As soon as Bannister set it as a goal and proved it was possible, the record lasted just 46 days—and within one year four men had matched the accomplishment. Today there are 855 sub-4-minute milers, internationally. Sir Roger Bannister went on to become a neurologist.
And, on this day in 1915, Orson Welles was born in Kenosha, Wisconsin. The actor, director, writer and producer made his mark in radio and film with two groundbreaking works.
The radio broadcast War of the Worlds worried countless listeners who thought the theatrical news reports of a Martian invasion were real. His very first film, Citizen Kane, which he co-wrote, produced, directed, and starred in, is consistently ranked as one of the greatest films of all-time. His distinctive directorial style featured layered and nonlinear narrative forms, innovative uses of lighting such as chiaroscuro, unusual camera angles, sound techniques borrowed from radio, deep focus shots, and long takes. Welles also broke new ground in theater with Caesar, his 1937 Broadway adaptation of Julius Caesar. Since the War of the Worlds broadcast aired on Welles’ Mercury Radio Theater, the FCC established rules against hoaxes to avoid unnecessarily tying up emergency phone lines.
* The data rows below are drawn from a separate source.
Relaxed structures: Rh3CuAl4

In Rh3CuAl4, one Cu atom in 4 was replaced by Li or Ni. All runs used one cell of 32 atoms, in which the atoms and the lattice relaxed.

Rh3CuAl4 (Pmmm), relaxed in r2SCAN+rVV10:
{"group": "Pmmm", "cell": {"a": 2.948, "b": 4.207, "c": 8.443}, "sites": [["Al", "1f", 0.5, 0.5, 0], ["Al", "1h", 0.5, 0.5, 0.5], ["Al", "2s", 0.5, 0, 0.2511], ["Cu", "1c", 0, 0, 0.5], ["Rh", "1a", 0, 0, 0], ["Rh", "2r", 0, 0.5, 0.2502]]}

Rh3CuAl4 (Pmmm), relaxed in HSE06:
{"group": "Pmmm", "cell": {"a": 2.937, "b": 4.221, "c": 8.489}, "sites": [["Al", "1f", 0.5, 0.5, 0], ["Al", "1h", 0.5, 0.5, 0.5], ["Al", "2s", 0.5, 0, 0.2485], ["Cu", "1c", 0, 0, 0.5], ["Rh", "1a", 0, 0, 0], ["Rh", "2r", 0, 0.5, 0.2487]]}

Rh3CuAl4 (Pmmm), relaxed in HISS:
{"group": "Pmmm", "cell": {"a": 2.919, "b": 4.211, "c": 8.477}, "sites": [["Al", "1f", 0.5, 0.5, 0], ["Al", "1h", 0.5, 0.5, 0.5], ["Al", "2s", 0.5, 0, 0.2481], ["Cu", "1c", 0, 0, 0.5], ["Rh", "1a", 0, 0, 0], ["Rh", "2r", 0, 0.5, 0.2483]]}

Li substituting for Cu in Rh3CuAl4 (Pmmm), 1 in 4, relaxed in r2SCAN:
{"group": "Fmmm", "cell": {"a": 8.441, "b": 11.824, "c": 16.945}, "sites": [["Al", "16k", 0.25, 0.1248, 0.25], ["Al", "16m", 0, 0.1249, 0.1246], ["Al", "16m", 0, 0.1254, 0.3741], ["Al", "16o", 0.2471, 0.1252, 0], ["Cu", "4a", 0, 0, 0], ["Cu", "8h", 0, 0.247, 0.5], ["Li", "4b", 0, 0, 0.5], ["Rh", "8c", 0, 0.25, 0.25], ["Rh", "8i", 0, 0, 0.2495], ["Rh", "16j", 0.25, 0.25, 0.1247], ["Rh", "16n", 0.249, 0, 0.3757]]}

Li substituting for Cu in Rh3CuAl4 (Pmmm), 1 in 4, relaxed in PBEsol:
{"group": "Fmmm", "cell": {"a": 8.432, "b": 11.787, "c": 16.926}, "sites": [["Al", "16k", 0.25, 0.1248, 0.25], ["Al", "16m", 0, 0.1249, 0.1246], ["Al", "16m", 0, 0.1254, 0.3741], ["Al", "16o", 0.2472, 0.1252, 0], ["Cu", "4a", 0, 0, 0], ["Cu", "8h", 0, 0.2472, 0.5], ["Li", "4b", 0, 0, 0.5], ["Rh", "8c", 0, 0.25, 0.25], ["Rh", "8i", 0, 0, 0.2494], ["Rh", "16j", 0.25, 0.25, 0.1249], ["Rh", "16n", 0.2489, 0, 0.3756]]}

Li substituting for Cu in Rh3CuAl4 (Pmmm), 1 in 4, relaxed in r2SCAN+rVV10:
{"group": "Fmmm", "cell": {"a": 8.421, "b": 11.8, "c": 16.903}, "sites": [["Al", "16k", 0.25, 0.1249, 0.25], ["Al", "16m", 0, 0.1249, 0.1245], ["Al", "16m", 0, 0.1253, 0.3743], ["Al", "16o", 0.2473, 0.1251, 0], ["Cu", "4a", 0, 0, 0], ["Cu", "8h", 0, 0.2472, 0.5], ["Li", "4b", 0, 0, 0.5], ["Rh", "8c", 0, 0.25, 0.25], ["Rh", "8i", 0, 0, 0.2495], ["Rh", "16j", 0.25, 0.25, 0.1248], ["Rh", "16n", 0.2491, 0, 0.3756]]}

Li substituting for Cu in Rh3CuAl4 (Pmmm), 1 in 4, relaxed in HSE06:
{"group": "Fmmm", "cell": {"a": 8.444, "b": 11.752, "c": 16.985}, "sites": [["Al", "16k", 0.25, 0.1249, 0.25], ["Al", "16m", 0, 0.1249, 0.1259], ["Al", "16m", 0, 0.1253, 0.3735], ["Al", "16o", 0.2485, 0.125, 0], ["Cu", "4a", 0, 0, 0], ["Cu", "8h", 0, 0.2477, 0.5], ["Li", "4b", 0, 0, 0.5], ["Rh", "8c", 0, 0.25, 0.25], ["Rh", "8i", 0, 0, 0.2495], ["Rh", "16j", 0.25, 0.25, 0.1253], ["Rh", "16n", 0.2489, 0, 0.3751]]}

Li substituting for Cu in Rh3CuAl4 (Pmmm), 1 in 4, relaxed in HISS:
{"group": "Fmmm", "cell": {"a": 8.424, "b": 11.688, "c": 16.955}, "sites": [["Al", "16k", 0.25, 0.125, 0.25], ["Al", "16m", 0, 0.1248, 0.1261], ["Al", "16m", 0, 0.1254, 0.3734], ["Al", "16o", 0.2487, 0.1251, 0], ["Cu", "4a", 0, 0, 0], ["Cu", "8h", 0, 0.2484, 0.5], ["Li", "4b", 0, 0, 0.5], ["Rh", "8c", 0, 0.25, 0.25], ["Rh", "8i", 0, 0, 0.2495], ["Rh", "16j", 0.25, 0.25, 0.1255], ["Rh", "16n", 0.2489, 0, 0.3748]]}

Ni substituting for Cu in Rh3CuAl4 (Pmmm), 1 in 4, relaxed in r2SCAN:
{"group": "Fmmm", "cell": {"a": 8.417, "b": 11.824, "c": 16.865}, "sites": [["Al", "16k", 0.25, 0.1251, 0.25], ["Al", "16m", 0, 0.1243, 0.3766], ["Al", "16m", 0, 0.1252, 0.1244], ["Al", "16o", 0.2468, 0.1243, 0.5], ["Cu", "4a", 0, 0, 0], ["Cu", "8h", 0, 0.248, 0], ["Ni", "4b", 0, 0, 0.5], ["Rh", "8c", 0, 0.25, 0.25], ["Rh", "8i", 0, 0, 0.2493], ["Rh", "16j", 0.25, 0.25, 0.1245], ["Rh", "16n", 0.249, 0, 0.3758]]}

Ni substituting for Cu in Rh3CuAl4 (Pmmm), 1 in 4, relaxed in PBEsol:
{"group": "Fmmm", "cell": {"a": 8.411, "b": 11.782, "c": 16.854}, "sites": [["Al", "16k", 0.25, 0.1251, 0.25], ["Al", "16m", 0, 0.1242, 0.3766], ["Al", "16m", 0, 0.1252, 0.1245], ["Al", "16o", 0.2467, 0.1242, 0.5], ["Cu", "4a", 0, 0, 0], ["Cu", "8h", 0, 0.2479, 0], ["Ni", "4b", 0, 0, 0.5], ["Rh", "8c", 0, 0.25, 0.25], ["Rh", "8i", 0, 0, 0.2494], ["Rh", "16j", 0.25, 0.25, 0.1246], ["Rh", "16n", 0.2491, 0, 0.3757]]}

Ni substituting for Cu in Rh3CuAl4 (Pmmm), 1 in 4, relaxed in r2SCAN+rVV10:
{"group": "Fmmm", "cell": {"a": 8.397, "b": 11.801, "c": 16.822}, "sites": [["Al", "16k", 0.25, 0.1251, 0.25], ["Al", "16m", 0, 0.1243, 0.3767], ["Al", "16m", 0, 0.1252, 0.1243], ["Al", "16o", 0.2469, 0.1243, 0.5], ["Cu", "4a", 0, 0, 0], ["Cu", "8h", 0, 0.2481, 0], ["Ni", "4b", 0, 0, 0.5], ["Rh", "8c", 0, 0.25, 0.25], ["Rh", "8i", 0, 0, 0.2494], ["Rh", "16j", 0.25, 0.25, 0.1246], ["Rh", "16n", 0.2491, 0, 0.3758]]}

Ni substituting for Cu in Rh3CuAl4 (Pmmm), 1 in 4, relaxed in HSE06:
{"group": "Fmmm", "cell": {"a": 8.412, "b": 11.787, "c": 16.866}, "sites": [["Al", "16k", 0.25, 0.1253, 0.25], ["Al", "16m", 0, 0.124, 0.3759], ["Al", "16m", 0, 0.1255, 0.1254], ["Al", "16o", 0.2461, 0.124, 0.5], ["Cu", "4a", 0, 0, 0], ["Cu", "8h", 0, 0.2478, 0], ["Ni", "4b", 0, 0, 0.5], ["Rh", "8c", 0, 0.25, 0.25], ["Rh", "8i", 0, 0, 0.2496], ["Rh", "16j", 0.25, 0.25, 0.1249], ["Rh", "16n", 0.2495, 0, 0.3755]]}

Ni substituting for Cu in Rh3CuAl4 (Pmmm), 1 in 4, relaxed in HISS:
{"group": "Fmmm", "cell": {"a": 8.375, "b": 11.767, "c": 16.79}, "sites": [["Al", "16k", 0.25, 0.1253, 0.25], ["Al", "16m", 0, 0.1239, 0.376], ["Al", "16m", 0, 0.1256, 0.1255], ["Al", "16o", 0.2456, 0.1239, 0.5], ["Cu", "4a", 0, 0, 0], ["Cu", "8h", 0, 0.248, 0], ["Ni", "4b", 0, 0, 0.5], ["Rh", "8c", 0, 0.25, 0.25], ["Rh", "8i", 0, 0, 0.2498], ["Rh", "16j", 0.25, 0.25, 0.1249], ["Rh", "16n", 0.25, 0, 0.3754]]}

On this day 7 years ago, Lillian Weber of Davenport, Iowa celebrated her 98th birthday on a quest to sew by hand 1,000 dresses for children in Africa before her 100th birthday. TV station WQAD made Lillian famous, broadcasting her pledge to the world as she sewed one dress every day, and as she reached her goal two months early. (2013) – Photo screenshot from WQAD video.
And on this day in 1994, the Channel Tunnel was opened—the first land link between Britain and Europe since the Ice Age 40 million years ago. Nicknamed The Chunnel, it moves 10 million people every year underwater between Kent, England and the Calais area of France, beneath the English Channel. Its lowest point is 250 feet underground, (75m) below the sea bed.
The £9 billion construction project took 6 years to build, and uses electricity for everything from shuttling trucks and cars to moving international goods. The Queen, after completing the passenger trip of 31 miles (50 km) traveling at almost 100 miles per hour, said it was one of the world’s great technological achievements.